» Instructions for the task
Using the text on backsubstitution and determinants, answer these questions.
1. With which value does the iterative plugging in of x values start?
2. What array does the call backsubstitute(U,b) return?
3. How is the number of inversions defined in words?

» Text under study
We now need to plug in our values of x iteratively, starting with $x_n$. This algorithm is known as backsubstitution:

def backsubstitute(U,y):
    x = np.zeros(U.shape[0])
    for ind in range(U.shape[0]):
        i = U.shape[0] - ind - 1
        x[i] = y[i]
        for j in range(i+1,U.shape[0]):
            x[i] = x[i] - U[i,j]*x[j]
        x[i] = x[i]/U[i,i]
    return x

Let's try it out on a larger example:

aug_mat1 = np.array([[1,2,1,-1,5],[3,2,4,4,16],[4,4,3,4,22],[2,0,1,5,15]])

print aug_mat1

[[ 1  2  1 -1  5]
 [ 3  2  4  4 16]
 [ 4  4  3  4 22]
 [ 2  0  1  5 15]]

U,a,b = solver(aug_mat1)

print "the system in upper triangular form:\n", U

the system in upper triangular form:
[[ 1.  2.  1. -1.  5.]
 [ 0. -4.  1.  7.  1.]
 [ 0.  0. -2.  1.  1.]
 [ 0.  0.  0. -1.  3.]]

Calling backsubstitute on our upper triangular matrix and RHS of the system returns the solution:

backsubstitute(U,b)

array([ 16.,  -6.,  -2.,  -3.])

Try your own system of equations by entering large augmented matrices. Time your code and plot the running time as a function of input size for various size matrices [A b].

How do we know whether or not a system will have a solution? We also saw a function called the determinant:

\begin{equation} det(A) = \sum\limits_{\sigma \in S_n}^{}(-1)^{\# inv}\prod\limits_{i=1}^{n}a_{\sigma(i),i} \end{equation}

The summand on the left side refers to all permutations of rows (or equivalently columns) in the matrix. What is the order of the number of permutations? That is, how many permutations are there of rows (or columns) for an n x n matrix?

Can you write a function that takes as input a list (or a numpy array) and returns all permutations?

Recall that we defined the number of inversions as the number of pairs out of order in the list. That is, $ \forall i < j$, count all pairs such that $a[i] > a[j]$.

The final term is a product over all components of the permutation. That is, we multiply n components of A where the components are selected by first taking the row via the permutation and the column via the original index.

Your Assignment¶

Try our code on a few of your own systems of equations. Plot running time as a function of input size.
What is the order of the number of permutations? That is, how many permutations are there for n rows or columns?
Write a function that takes as input a list (or numpy array) and returns all permutations.
Write a function that takes as input a list and counts the number of inversions (or returns its parity).
What is the order of your algorithm for counting inversions? Can you beat $\mathcal{O}(n^2)$?
Write a function that computes the determinant using the pieces above. Why is Leibniz formula a poor way of solving a system of equations?

» Raw data

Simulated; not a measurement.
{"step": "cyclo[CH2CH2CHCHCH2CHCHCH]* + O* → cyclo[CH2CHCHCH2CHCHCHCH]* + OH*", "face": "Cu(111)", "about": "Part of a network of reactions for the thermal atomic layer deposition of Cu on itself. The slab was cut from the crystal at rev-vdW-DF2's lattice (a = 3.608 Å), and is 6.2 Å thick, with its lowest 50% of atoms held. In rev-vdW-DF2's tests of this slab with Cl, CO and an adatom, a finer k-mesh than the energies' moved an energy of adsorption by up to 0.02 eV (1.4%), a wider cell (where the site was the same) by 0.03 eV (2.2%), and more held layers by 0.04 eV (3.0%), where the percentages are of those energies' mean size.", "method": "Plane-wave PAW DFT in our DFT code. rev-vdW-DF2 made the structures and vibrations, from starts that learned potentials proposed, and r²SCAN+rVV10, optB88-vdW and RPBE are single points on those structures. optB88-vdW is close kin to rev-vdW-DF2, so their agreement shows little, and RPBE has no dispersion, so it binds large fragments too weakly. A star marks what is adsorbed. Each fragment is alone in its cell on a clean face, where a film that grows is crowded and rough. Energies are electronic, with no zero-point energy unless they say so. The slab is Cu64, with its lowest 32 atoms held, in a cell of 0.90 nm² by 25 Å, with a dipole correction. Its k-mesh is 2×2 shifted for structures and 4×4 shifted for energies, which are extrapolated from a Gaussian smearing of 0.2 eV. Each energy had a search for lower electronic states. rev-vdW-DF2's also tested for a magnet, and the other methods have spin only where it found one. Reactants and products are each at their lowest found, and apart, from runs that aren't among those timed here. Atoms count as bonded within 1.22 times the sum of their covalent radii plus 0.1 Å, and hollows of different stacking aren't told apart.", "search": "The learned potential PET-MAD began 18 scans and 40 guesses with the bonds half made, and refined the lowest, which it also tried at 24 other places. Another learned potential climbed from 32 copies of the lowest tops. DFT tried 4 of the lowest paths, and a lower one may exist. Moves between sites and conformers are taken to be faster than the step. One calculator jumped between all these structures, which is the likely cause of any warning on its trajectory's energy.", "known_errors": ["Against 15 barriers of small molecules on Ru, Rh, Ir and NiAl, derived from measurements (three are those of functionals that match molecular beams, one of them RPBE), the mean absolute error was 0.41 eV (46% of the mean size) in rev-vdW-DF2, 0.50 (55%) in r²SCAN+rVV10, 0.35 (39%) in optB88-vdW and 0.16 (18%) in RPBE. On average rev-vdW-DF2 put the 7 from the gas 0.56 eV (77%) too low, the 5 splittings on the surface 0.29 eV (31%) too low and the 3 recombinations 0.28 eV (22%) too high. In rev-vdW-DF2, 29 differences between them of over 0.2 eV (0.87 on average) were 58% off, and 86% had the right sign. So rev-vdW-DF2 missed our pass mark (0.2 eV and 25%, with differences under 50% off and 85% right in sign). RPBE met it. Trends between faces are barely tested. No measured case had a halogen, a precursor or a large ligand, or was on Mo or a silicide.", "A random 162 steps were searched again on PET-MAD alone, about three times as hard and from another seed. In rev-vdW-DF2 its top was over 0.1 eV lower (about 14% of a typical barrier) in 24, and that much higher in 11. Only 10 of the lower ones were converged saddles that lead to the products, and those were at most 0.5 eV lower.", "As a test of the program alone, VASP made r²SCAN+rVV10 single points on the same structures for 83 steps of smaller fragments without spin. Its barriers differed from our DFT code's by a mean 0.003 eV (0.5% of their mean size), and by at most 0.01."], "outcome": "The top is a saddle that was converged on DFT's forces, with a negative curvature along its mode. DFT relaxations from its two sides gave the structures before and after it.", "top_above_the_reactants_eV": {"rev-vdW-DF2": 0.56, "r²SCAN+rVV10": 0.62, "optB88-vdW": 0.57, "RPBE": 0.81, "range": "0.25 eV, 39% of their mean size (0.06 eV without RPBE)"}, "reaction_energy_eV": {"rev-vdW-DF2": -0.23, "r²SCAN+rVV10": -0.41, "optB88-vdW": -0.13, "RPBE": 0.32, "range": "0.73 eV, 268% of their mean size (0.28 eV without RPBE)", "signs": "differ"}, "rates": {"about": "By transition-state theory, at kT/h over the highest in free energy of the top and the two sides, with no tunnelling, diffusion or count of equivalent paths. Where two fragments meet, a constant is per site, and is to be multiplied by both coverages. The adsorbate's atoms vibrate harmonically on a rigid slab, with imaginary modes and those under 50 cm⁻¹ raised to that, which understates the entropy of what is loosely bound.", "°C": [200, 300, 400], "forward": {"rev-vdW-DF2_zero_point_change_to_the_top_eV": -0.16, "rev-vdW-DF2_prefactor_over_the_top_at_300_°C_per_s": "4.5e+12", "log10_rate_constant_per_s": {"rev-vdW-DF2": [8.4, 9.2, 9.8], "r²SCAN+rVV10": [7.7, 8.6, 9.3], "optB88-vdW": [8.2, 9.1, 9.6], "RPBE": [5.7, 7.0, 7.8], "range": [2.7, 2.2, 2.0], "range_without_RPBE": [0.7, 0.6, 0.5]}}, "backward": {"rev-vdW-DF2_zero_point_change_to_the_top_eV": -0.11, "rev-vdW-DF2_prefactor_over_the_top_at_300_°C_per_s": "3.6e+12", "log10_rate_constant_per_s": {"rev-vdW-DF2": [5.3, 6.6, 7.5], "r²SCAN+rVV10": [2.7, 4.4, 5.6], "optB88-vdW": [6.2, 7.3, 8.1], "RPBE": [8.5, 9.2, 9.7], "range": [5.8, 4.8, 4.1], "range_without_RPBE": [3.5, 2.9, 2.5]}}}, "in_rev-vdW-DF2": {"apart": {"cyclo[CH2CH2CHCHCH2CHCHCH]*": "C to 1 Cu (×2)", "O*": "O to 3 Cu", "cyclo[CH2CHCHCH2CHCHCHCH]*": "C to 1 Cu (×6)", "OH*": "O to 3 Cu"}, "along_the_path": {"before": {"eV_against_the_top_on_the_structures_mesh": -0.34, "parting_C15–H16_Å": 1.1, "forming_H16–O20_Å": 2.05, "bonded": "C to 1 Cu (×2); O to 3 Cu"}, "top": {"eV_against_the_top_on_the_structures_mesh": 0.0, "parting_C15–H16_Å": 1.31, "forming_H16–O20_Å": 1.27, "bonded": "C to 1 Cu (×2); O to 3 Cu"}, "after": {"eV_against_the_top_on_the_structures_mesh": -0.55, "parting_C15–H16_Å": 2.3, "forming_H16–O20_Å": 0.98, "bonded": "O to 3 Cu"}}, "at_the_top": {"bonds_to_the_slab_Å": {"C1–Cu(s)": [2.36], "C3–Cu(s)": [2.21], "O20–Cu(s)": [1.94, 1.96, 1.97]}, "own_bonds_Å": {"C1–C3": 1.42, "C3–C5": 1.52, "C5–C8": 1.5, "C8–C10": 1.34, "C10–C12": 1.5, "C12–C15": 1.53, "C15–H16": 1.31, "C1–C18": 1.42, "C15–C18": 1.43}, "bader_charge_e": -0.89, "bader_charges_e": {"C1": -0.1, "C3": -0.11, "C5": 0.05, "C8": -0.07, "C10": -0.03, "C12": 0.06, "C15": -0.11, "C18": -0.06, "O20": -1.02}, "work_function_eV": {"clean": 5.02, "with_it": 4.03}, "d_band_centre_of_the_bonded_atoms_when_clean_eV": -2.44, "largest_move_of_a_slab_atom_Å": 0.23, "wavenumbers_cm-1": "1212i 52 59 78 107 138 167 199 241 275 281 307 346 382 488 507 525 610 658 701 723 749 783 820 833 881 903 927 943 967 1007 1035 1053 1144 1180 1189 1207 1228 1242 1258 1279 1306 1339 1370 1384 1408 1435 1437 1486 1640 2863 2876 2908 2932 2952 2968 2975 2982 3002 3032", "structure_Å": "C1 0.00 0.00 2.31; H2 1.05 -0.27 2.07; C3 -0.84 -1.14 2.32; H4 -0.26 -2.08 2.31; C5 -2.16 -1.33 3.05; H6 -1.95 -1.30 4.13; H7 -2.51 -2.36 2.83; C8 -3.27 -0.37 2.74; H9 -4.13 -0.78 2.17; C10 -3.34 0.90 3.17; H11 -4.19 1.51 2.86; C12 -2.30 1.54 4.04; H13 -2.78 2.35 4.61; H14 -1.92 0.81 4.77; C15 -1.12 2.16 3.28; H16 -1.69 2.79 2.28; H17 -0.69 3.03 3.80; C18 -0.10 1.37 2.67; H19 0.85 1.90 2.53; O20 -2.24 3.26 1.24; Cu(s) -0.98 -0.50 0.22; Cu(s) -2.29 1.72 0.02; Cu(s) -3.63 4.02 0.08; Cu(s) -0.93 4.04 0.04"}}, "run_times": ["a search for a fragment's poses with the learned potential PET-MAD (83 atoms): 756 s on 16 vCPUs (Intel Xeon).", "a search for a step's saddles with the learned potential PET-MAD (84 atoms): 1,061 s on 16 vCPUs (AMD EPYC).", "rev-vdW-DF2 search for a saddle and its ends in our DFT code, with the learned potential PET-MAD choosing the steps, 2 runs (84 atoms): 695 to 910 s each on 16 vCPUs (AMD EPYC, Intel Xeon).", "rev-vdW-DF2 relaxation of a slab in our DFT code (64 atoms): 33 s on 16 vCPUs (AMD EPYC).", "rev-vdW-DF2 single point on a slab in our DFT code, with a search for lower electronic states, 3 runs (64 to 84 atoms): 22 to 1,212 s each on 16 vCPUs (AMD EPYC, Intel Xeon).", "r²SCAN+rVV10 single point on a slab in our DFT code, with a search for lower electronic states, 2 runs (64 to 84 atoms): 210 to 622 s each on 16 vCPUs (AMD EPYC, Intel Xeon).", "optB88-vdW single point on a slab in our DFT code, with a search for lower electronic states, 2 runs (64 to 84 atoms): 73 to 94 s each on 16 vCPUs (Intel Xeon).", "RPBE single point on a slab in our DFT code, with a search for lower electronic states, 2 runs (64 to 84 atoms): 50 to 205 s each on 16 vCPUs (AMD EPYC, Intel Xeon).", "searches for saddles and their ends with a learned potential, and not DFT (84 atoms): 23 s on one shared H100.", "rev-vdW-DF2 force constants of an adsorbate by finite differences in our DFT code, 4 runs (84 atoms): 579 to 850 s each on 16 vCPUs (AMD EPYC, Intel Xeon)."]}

» Solved problem
1. $x_n$
2. array([ 16.,  -6.,  -2.,  -3.])
3. As the number of pairs out of order in the list.